Fundamentals#
ArchiTXT represents a database instances as a hierarchical tree structure called the meta-model. This meta-model acts as an intermediary, database-agnostic representation. It allows flexible transformation from/to various database models such as :
Relational databases
Document-oriented databases
Graph databases (RDF, Property Graph)
Tabular formats (CSV, TSV, etc.)
Nested data structure (XML, JSON, YAML, etc.)
Instance Representation#
A database instance is a set of Tree
organised into a forest.
Each node in these trees represents a fundamental database concept. The key components are:
- Entity
A fundamental data unit representing a name-value couple such as attributes. It is represented by ENT nodes.
- Group
A collection of Entities that share a semantic relationship. It is represented by GROUP nodes.
- Relation
A connection between two Groups. It is represented by REL nodes.
- Collection
A set of equivalent Groups or Relations. It is represented by COLL nodes.

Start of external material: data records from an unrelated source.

Relaxed structures: Ni2Sn

In Ni2Sn, every Ni atom was replaced by Si, Ge or Au. Each began in the structure of Ni2Sn, and the atoms and the lattice relaxed within its symmetry.

Ni2Sn (P4/nmm), relaxed in LDA (VASP):
{"group": "P4/nmm", "origin": 2, "cell": {"a": 3.662, "c": 6.072}, "sites": [["Ni", "2a", 0.25, 0.75, 0], ["Ni", "2c", 0.25, 0.25, 0.735], ["Sn", "2c", 0.25, 0.25, 0.3152]]}

Ni2Sn (P4/nmm), relaxed in SCAN+rVV10 (VASP):
{"group": "P4/nmm", "origin": 2, "cell": {"a": 3.715, "c": 6.052}, "sites": [["Ni", "2a", 0.25, 0.75, 0], ["Ni", "2c", 0.25, 0.25, 0.7357], ["Sn", "2c", 0.25, 0.25, 0.3137]]}

Ni2Sn (P4/nmm), relaxed in r2SCAN (VASP):
{"group": "P4/nmm", "origin": 2, "cell": {"a": 3.721, "c": 6.122}, "sites": [["Ni", "2a", 0.25, 0.75, 0], ["Ni", "2c", 0.25, 0.25, 0.7338], ["Sn", "2c", 0.25, 0.25, 0.3136]]}

Si2Sn (P4/nmm), relaxed in PBEsol (our DFT code):
{"group": "P4/nmm", "origin": 2, "cell": {"a": 4.187, "c": 8.059}, "sites": [["Si", "2a", 0.25, 0.75, 0], ["Si", "2c", 0.25, 0.25, 0.8453], ["Sn", "2c", 0.25, 0.25, 0.5202]]}

Si2Sn (P4/nmm), relaxed in LDA (VASP):
{"group": "P4/nmm", "origin": 2, "cell": {"a": 4.164, "c": 7.992}, "sites": [["Si", "2a", 0.25, 0.75, 0], ["Si", "2c", 0.25, 0.25, 0.8441], ["Sn", "2c", 0.25, 0.25, 0.5187]]}

Si2Sn (P4/nmm), relaxed in SCAN+rVV10 (VASP):
{"group": "P4/nmm", "origin": 2, "cell": {"a": 4.185, "c": 8.057}, "sites": [["Si", "2a", 0.25, 0.75, 0], ["Si", "2c", 0.25, 0.25, 0.8469], ["Sn", "2c", 0.25, 0.25, 0.5217]]}

Si2Sn (P4/nmm), relaxed in r2SCAN (VASP):
{"group": "P4/nmm", "origin": 2, "cell": {"a": 4.207, "c": 8.159}, "sites": [["Si", "2a", 0.25, 0.75, 0], ["Si", "2c", 0.25, 0.25, 0.8496], ["Sn", "2c", 0.25, 0.25, 0.527]]}

Ge2Sn (P4/nmm), unstable to distortion according to a learned potential, relaxed in PBEsol (our DFT code):
{"group": "P4/nmm", "origin": 2, "cell": {"a": 4.088, "c": 7.749}, "sites": [["Ge", "2a", 0.25, 0.75, 0], ["Ge", "2c", 0.25, 0.25, 0.7389], ["Sn", "2c", 0.25, 0.25, 0.3547]]}

Ge2Sn (P4/nmm), unstable to distortion according to a learned potential, relaxed in LDA (VASP):
{"group": "P4/nmm", "origin": 2, "cell": {"a": 4.045, "c": 7.733}, "sites": [["Ge", "2a", 0.25, 0.75, 0], ["Ge", "2c", 0.25, 0.25, 0.7368], ["Sn", "2c", 0.25, 0.25, 0.3555]]}

Ge2Sn (P4/nmm), unstable to distortion according to a learned potential, relaxed in SCAN+rVV10 (VASP):
{"group": "P4/nmm", "origin": 2, "cell": {"a": 4.083, "c": 7.779}, "sites": [["Ge", "2a", 0.25, 0.75, 0], ["Ge", "2c", 0.25, 0.25, 0.7423], ["Sn", "2c", 0.25, 0.25, 0.3573]]}

Au2Sn (P4/nmm), unstable to distortion according to a learned potential, relaxed in PBEsol (our DFT code):
{"group": "P4/nmm", "origin": 2, "cell": {"a": 4.212, "c": 6.779}, "sites": [["Au", "2a", 0.25, 0.75, 0], ["Au", "2c", 0.25, 0.25, 0.7117], ["Sn", "2c", 0.25, 0.25, 0.3126]]}

Au2Sn (P4/nmm), unstable to distortion according to a learned potential, relaxed in LDA (VASP):
{"group": "P4/nmm", "origin": 2, "cell": {"a": 4.173, "c": 6.741}, "sites": [["Au", "2a", 0.25, 0.75, 0], ["Au", "2c", 0.25, 0.25, 0.7114], ["Sn", "2c", 0.25, 0.25, 0.313]]}

Au2Sn (P4/nmm), unstable to distortion according to a learned potential, relaxed in SCAN+rVV10 (VASP):
{"group": "P4/nmm", "origin": 2, "cell": {"a": 4.23, "c": 6.666}, "sites": [["Au", "2a", 0.25, 0.75, 0], ["Au", "2c", 0.25, 0.25, 0.7096], ["Sn", "2c", 0.25, 0.25, 0.3102]]}

Au2Sn (P4/nmm), unstable to distortion according to a learned potential, relaxed in r2SCAN (VASP):
{"group": "P4/nmm", "origin": 2, "cell": {"a": 4.276, "c": 6.742}, "sites": [["Au", "2a", 0.25, 0.75, 0], ["Au", "2c", 0.25, 0.25, 0.7076], ["Sn", "2c", 0.25, 0.25, 0.3075]]}

Ge2Sn (P4/nmm), held on the lattice of Ni2Sn, relaxed in PBEsol (our DFT code):
{"group": "P4/nmm", "origin": 2, "cell": {"a": 3.696, "c": 6.132}, "sites": [["Ge", "2a", 0.25, 0.75, 0], ["Ge", "2c", 0.25, 0.25, 0.7262], ["Sn", "2c", 0.25, 0.25, 0.334]]}

Ge2Sn (P4/nmm), held on the lattice of Ni2Sn, relaxed in LDA (VASP):
{"group": "P4/nmm", "origin": 2, "cell": {"a": 3.662, "c": 6.073}, "sites": [["Ge", "2a", 0.25, 0.75, 0], ["Ge", "2c", 0.25, 0.25, 0.7255], ["Sn", "2c", 0.25, 0.25, 0.3336]]}

Ge2Sn (P4/nmm), held on the lattice of Ni2Sn, relaxed in SCAN+rVV10 (VASP):
{"group": "P4/nmm", "origin": 2, "cell": {"a": 3.715, "c": 6.059}, "sites": [["Ge", "2a", 0.25, 0.75, 0], ["Ge", "2c", 0.25, 0.25, 0.7264], ["Sn", "2c", 0.25, 0.25, 0.3312]]}

Ge2Sn (P4/nmm), held on the lattice of Ni2Sn, relaxed in r2SCAN (VASP):
{"group": "P4/nmm", "origin": 2, "cell": {"a": 3.721, "c": 6.122}, "sites": [["Ge", "2a", 0.25, 0.75, 0], ["Ge", "2c", 0.25, 0.25, 0.7238], ["Sn", "2c", 0.25, 0.25, 0.3311]]}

Below is a visual representation of an instance in ArchiTXT:
--- config: theme: neutral --- graph TD; root["ROOT"] root --> r1[REL1] r1 --> g1[GROUP1] r1 --> g2[GROUP2] root --> g3[GROUP1] g1 --> e1[ENT1] g1 --> e2[ENT2] g2 --> e3[ENT3] g3 --> e4[ENT1] g3 --> e5[ENT2]
Schema Definition#
Given an instance structured as a forest, a Schema
is a grammar.
This grammar recognises a subset of trees that compose a valid database instance.
The following, is the minimal schema that recognises the above instance:
ROOT ::= REL1 | GROUP1 | GROUP2 REL1 ::= GROUP1 GROUP2 GROUP1 ::= ENT1 ENT2 GROUP2 ::= ENT3 ENT1 ::= <data> ENT2 ::= <data> ENT3 ::= <data>